Julian's talk at eTech 2006 is a highly-relevant-for-my-research-and-personal-interests gig. It was called Pervasive Electronic Games: Theory Objects For Social Play. (be careful: huge pdf). Check regine's note or liz goodman's write-up for more about it. Some of Julian's considerations as he summarized them:
- Games are theory objects that can reveal and shape human interaction rituals
- Games can be an approach to research as a way to understand and create new kinds of social practices
- Games can become ways to knit together, create and play with social formations
- Games are (also) about reworking our expectations about social behavior and conformity
- Games can be casual play
- Games do not have to emphasize complicated "cool", but ultimately illegible technologies
- Consider it a game design challenge to work below normative, existing technology "high-bars"
- Seamfulness — Matthew Chalmers, et. al.'s approach to confronting the pot-hole strewn mobile networks — is the design approach to consider creating pervasive networked experiences. The frustration induced by but one network failure is enough to sully even the most beautiful game.
- Get us to look at the “real” inhabited world in new ways
- New perspectives lead to new considerations as to what goes on in the world and how we can make the world more habitable and sustainable.

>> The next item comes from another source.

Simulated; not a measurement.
{"formula": "AgZnGaS3", "space_group": "Cm", "property": "point defect", "of": {"defect": "Mg on Ga's site"}, "method": {"name": "r²SCAN supercell at one k-point, searched from several starting structures in PBEsol, corrected for its size, and set against HSE06's band edges", "program": "VASP 6.6.1, with our DFT code for the band edges and the permittivity, and pydefect 0.10.1 for the correction", "known_error": "Twenty-four acceptors' levels were 0.26 eV from measured ones on average, and mostly too deep; formation energies were 0.5 eV off for Schottky and Frenkel pairs, nearly all in halides, and a like calculation of neutral oxygen vacancies was 0.8 eV off."}, "notes": ["Charges from +1 to −1 were calculated, in a supercell of 48 atoms whose images lie 9.5 Å apart. There, at one mean-value k-point, away from Γ, VASP relaxed eight defect structures with PBEsol, and then, with r²SCAN, the best at each charge that the defect held. A relaxation stops, often at its first step in the second functional, once it is predicted to gain under 4 meV more in the first or 8 meV in the second, and that gain is counted. One that runs out of steps may have up to 50 meV left. The size correction (after Kumagai and Oba) uses a static permittivity of 8.6 to 9.4 by axis.", "Only the nearest neighbours are listed, so longer bonds may be left out.", "The remaining notes are on the crystal's structure and ground state.", "r²SCAN puts Cu's and Ag's filled d levels too high, so such a compound's gap is typically 0.6 to 1.1 eV too narrow, and can close."], "caution": "Some of these results are doubtful; see the notes after them.", "values": {"host_band_gap_eV": 1.93, "stable_charges": [0, -1], "further_charges_may_be_stable": true, "transition_levels": [{"charges": "0/-1", "above_valence_band_eV": null, "below_conduction_band_eV": null}], "formation_energy_with_fermi_level_at_valence_band_top_eV": {"0": null, "-1": 0.94}, "formation_energy_with_fermi_level_in_mid_gap_eV": -0.02, "growth_for_these_energies": {"favours_the_defect": "most", "chemical_potentials_from_elements_at_0_K_eV": {"Mg": -3.32, "Ga": -2.29}, "in_equilibrium_with": ["the phases into which the crystal would decompose, in its place", "solid AgGaS₂ from the Materials Project", "solid AgS₂ (structure by analogy)", "solid Ag₂S from the Materials Project", "solid MgS from the Materials Project"]}}, "structure": {"cell": {"a": 12.933, "b": 3.798, "c": 5.666, "beta": 115.86}, "sites": [["Ag", "2a", 0, 0, 0], ["Zn", "2a", 0.3326, 0, 0.3155], ["Ga", "2a", 0.6638, 0, 0.6643], ["S", "2a", 0.1777, 0, 0.4378], ["S", "2a", 0.4986, 0, 0.6981], ["S", "2a", 0.8182, 0, 0.0662]], "relaxed_in": "r²SCAN", "starting_structure": "a calculated one, made by putting other elements into a structure from the Materials Project or the Crystallography Open Database and relaxing it with the learned potential PET-OMat"}, "ground_state": {"method": "r²SCAN", "program": "our DFT code", "energy_above_hull_meV_per_atom": 22, "magnetic_order": "none"}, "notes_on_the_results": {"notes": ["Aligned by the mean electrostatic potential, HSE06's valence-band top lies 0.47 eV below r²SCAN's, and its conduction-band bottom 0.21 eV above r²SCAN's, whose gap is 1.25 eV with the supercell's settings. Unless it is said below, a deep level stays put while those edges move, so its depth changes by that edge's shift.", "The level (0/−1) isn't settled: at a charge of 0, the search for a trapped hole found only one that has at most a quarter of its orbital on any one atom, and whose depth this method can't give. Such a carrier can still be a small polaron that one atom shares with its neighbours. By r²SCAN or r²SCAN+rVV10, with the self-interaction taken out, most that we examined had over two thirds of their orbital on seven atoms. It isn't known whether the defect can turn positive.", "At a charge of −1, it has 4 S at 2.34 to 2.44 Å, where Ga had 4 S at 2.23 to 2.34 Å.", "These energies put the crystal 22 meV per atom above its competing phases of other formulas, which is within the functional's error, so it is taken as level with them, which narrows the chemical potentials' range or fixes them.", "These further numbers aren't settled. By r²SCAN's own states, at +1, 0 and −1, (0/−1) lies 0.01 eV inside the valence band. A carrier in a wide orbital is counted from its band edge there, and moves with it from r²SCAN to HSE06. The energy of a hole in a wide orbital depends on the cell. At its one k-point, the perfect crystal's highest filled level lies 0.31 eV below the valence-band top. At a charge of 0 the search for a trapped hole found one that is bound by 0.48 eV, but only 24% of it lies on its leading atom. The distortion that traps the hole costs 0.20 eV, so that its light would peak at 1.25 eV.", "These numbers aren't settled, and are only for information. With the Fermi level at the valence-band top, the formation energy came out at 0.75 eV or less at a charge of 0. A bound isn't a run's energy, but that of the next charge with a weakly bound carrier added.", "With the Fermi level at the valence-band top, the formation energy is 1.39 eV at a charge of +1. By these runs that charge is never stable, and in a larger cell the defect may not keep it.", "With the Fermi level less than 0.99 eV below the conduction-band bottom its energy is below zero, so it would form until it had pushed the Fermi level back."]}, "run_times": {"this_property": ["Our DFT code, r²SCAN single point (6 atoms, 64 k-points): 4 s on 4 vCPUs (AMD EPYC 9R45).", "Our DFT code, HSE06 single point with band energies (6 atoms, 135 k-points, bands at 1 k-point): 69 s on 16 vCPUs (Intel Xeon).", "Our DFT code, r²SCAN single point with band energies (6 atoms, 135 k-points, bands at 4 k-points): 13 s on 4 vCPUs (Intel Xeon).", "Our DFT code, r²SCAN DFPT Γ-point phonons, permittivity and Born charges with their ground state (6 atoms, 200 k-points, 1,372-point k-mesh for the density and further k-points of its own for the field's response): 49 s on 16 vCPUs (AMD EPYC).", "pydefect, finite-size charge corrections, 14 runs: 2 s each on 4 vCPUs, summing to 28 s.", "Its runs, timed or not, include those on the perfect crystal, and any on an element, but not those behind its hull of competing phases."]}}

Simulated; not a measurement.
{"formula": "BaTiO3", "space_group": "Pm-3m", "property": "point defect", "of": {"defect": "O vacancy"}, "method": {"name": "r²SCAN supercell at one k-point, searched from several starting structures in PBEsol, corrected for its size, and set against HSE06's band edges", "program": "VASP 6.6.1, with our DFT code for the band edges and the permittivity, and pydefect 0.10.1 for the correction", "known_error": "Seven anion vacancies' levels were 0.6 eV from measured ones on average; formation energies were 0.5 eV off for Schottky and Frenkel pairs, nearly all in halides, and a like calculation of neutral oxygen vacancies was 0.8 eV off."}, "notes": ["The remaining notes are on the crystal's structure and ground state.", "A measured crystal that otherwise matches it is reported with a distortion to a lower symmetry, which the calculated one lacks.", "The crystal lies 9 meV per atom above another structure of this formula, a measured one (COD 9016624) in space group R3m.", "A real form can lie above another if it is made at high pressure or temperature. DFT can also misrank two forms, as r²SCAN puts rutile above anatase, and hcp Co above bcc.", "The gap in r²SCAN is typically 20 to 30% too narrow, by our tests."], "caution": "Some of these results are doubtful; see the notes after them.", "structure": {"cell": {"a": 3.994}, "sites": [["Ba", "1a", 0, 0, 0], ["Ti", "1b", 0.5, 0.5, 0.5], ["O", "3c", 0, 0.5, 0.5]], "relaxed_in": "r²SCAN", "starting_structure": "a calculated one from the Materials Project"}, "values": {"stable_charges": null, "transition_levels": null, "formation_energy_with_fermi_level_at_valence_band_top_eV": null, "formation_energy_with_fermi_level_in_mid_gap_eV": null}, "ground_state": {"method": "r²SCAN", "program": "our DFT code", "energy_above_hull_meV_per_atom": 9, "magnetic_order": "none"}, "notes_on_the_results": {"notes": ["The perfect crystal gains by a distortion that a defect or a carrier set off in another calculation, so it is probably unstable at 0 K, and these numbers are for the undistorted form.", "Charges from +2 to 0 were calculated, in a supercell of 60 atoms whose images lie 9.8 Å apart. There, at one mean-value k-point, away from Γ, VASP relaxed six defect structures with PBEsol, and then, with r²SCAN, the best at each charge that the defect held. A relaxation stops, often at its first step in the second functional, once it is predicted to gain under 4 meV more in the first or 8 meV in the second, and that gain is counted. One that runs out of steps may have up to 50 meV left. The size correction (after Kumagai and Oba) uses a static permittivity taken as over 200. In our DFT code's perturbation theory with r²SCAN a polar vibration is imaginary, at 226i cm⁻¹, so the crystal has no static permittivity of its own, and that vibration is taken as real and very soft.", "In our DFT code's perturbation theory with r²SCAN a polar vibration at Γ is imaginary, at 226i cm⁻¹, so the crystal would distort, unless zero-point motion or heat holds it. The numbers below are for its undistorted form, and may include some of that distortion's gain. Any correction for the cell's size uses a stand-in for its permittivity. So they are printed only as calculated, and, whatever is said below, none counts as a value.", "The band edges are HSE06's, by our DFT code, 3.2 eV apart. Aligned by the mean electrostatic potential, HSE06's valence-band top lies 0.71 eV below r²SCAN's, and its conduction-band bottom 0.39 eV above r²SCAN's, whose gap is 2.12 eV with the supercell's settings. Unless it is said below, a deep level stays put while those edges move, so its depth changes by that edge's shift.", "As the Fermi level rises through the gap, the defect's charge goes from +2 to +1, then 0. (+2/+1) is shallow: no deeper state of its electron was found, and a hydrogen-like model with a calculated band mass of 0.93 free-electron masses binds it by under 0.01 eV. (+1/0) is shallow: no deeper state of its electron was found, and a hydrogen-like model with a calculated band mass of 0.93 free-electron masses binds it by under 0.01 eV. No negative state was found to be stable in the gap.", "At a charge of +2, its 2 nearest Ti (at first 2.00 Å away) move about 0.25 Å outwards.", "Formation energy: −3.19 eV with the Fermi level in mid-gap (−6.41 eV at the valence-band top and 0.03 eV at the conduction-band bottom), under the conditions of growth that favour the defect most, with a chemical potential, counted from the element at 0 K, of −5.33 eV for O, in equilibrium with solid Ba₄Ti₃O₁₀ from the Materials Project and solid Ti₂O from the Materials Project. Under the conditions that favour it least, it costs 4.23 eV more. Where the energy is below zero, the defect would form until it had moved the Fermi level.", "No run was made at a negative charge, since the search stops where PBEsol shows no level of the defect's own for more electrons, so such a state isn't ruled out."]}, "run_times": {"this_property": ["Our DFT code, r²SCAN single point (5 atoms, 128 k-points): 5 s on 4 vCPUs (AMD EPYC).", "Our DFT code, HSE06 single point (5 atoms, 128 k-points): 6 s on 16 vCPUs (AMD EPYC).", "Our DFT code, r²SCAN single point with band energies (5 atoms, 250 k-points, bands at 4 k-points): 5 s on 4 vCPUs (AMD EPYC).", "Our DFT code, r²SCAN DFPT Γ-point phonons, permittivity and Born charges with their ground state (5 atoms, 256 k-points, 256-point k-mesh for the density and further k-points of its own for the field's response): 17 s on 4 vCPUs (AMD EPYC).", "pydefect, finite-size charge corrections, 7 runs: 2 to 3 s each on 4 vCPUs, summing to 15 s.", "Its runs, timed or not, include those on the perfect crystal, and any on an element, but not those behind its hull of competing phases."]}}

Why do I blog this? Julian's aim was to show that pervasive games can be seen as a way of creating, understanding and researching social interactions and the relationship between we and the worlds we inhabit. Which is obviously also an idea that I fully agree with, using a game like CatchBob is for me a way to take games as an alibi for studying social and even cognitive issues in terms of user experience, collaborative behavior, interaction design or information management.
I really like the issue he raised, they're all starting point in the future of pervasive games that would go beyond collaborative hunt, collective gathering or objects or buddyfinder tools.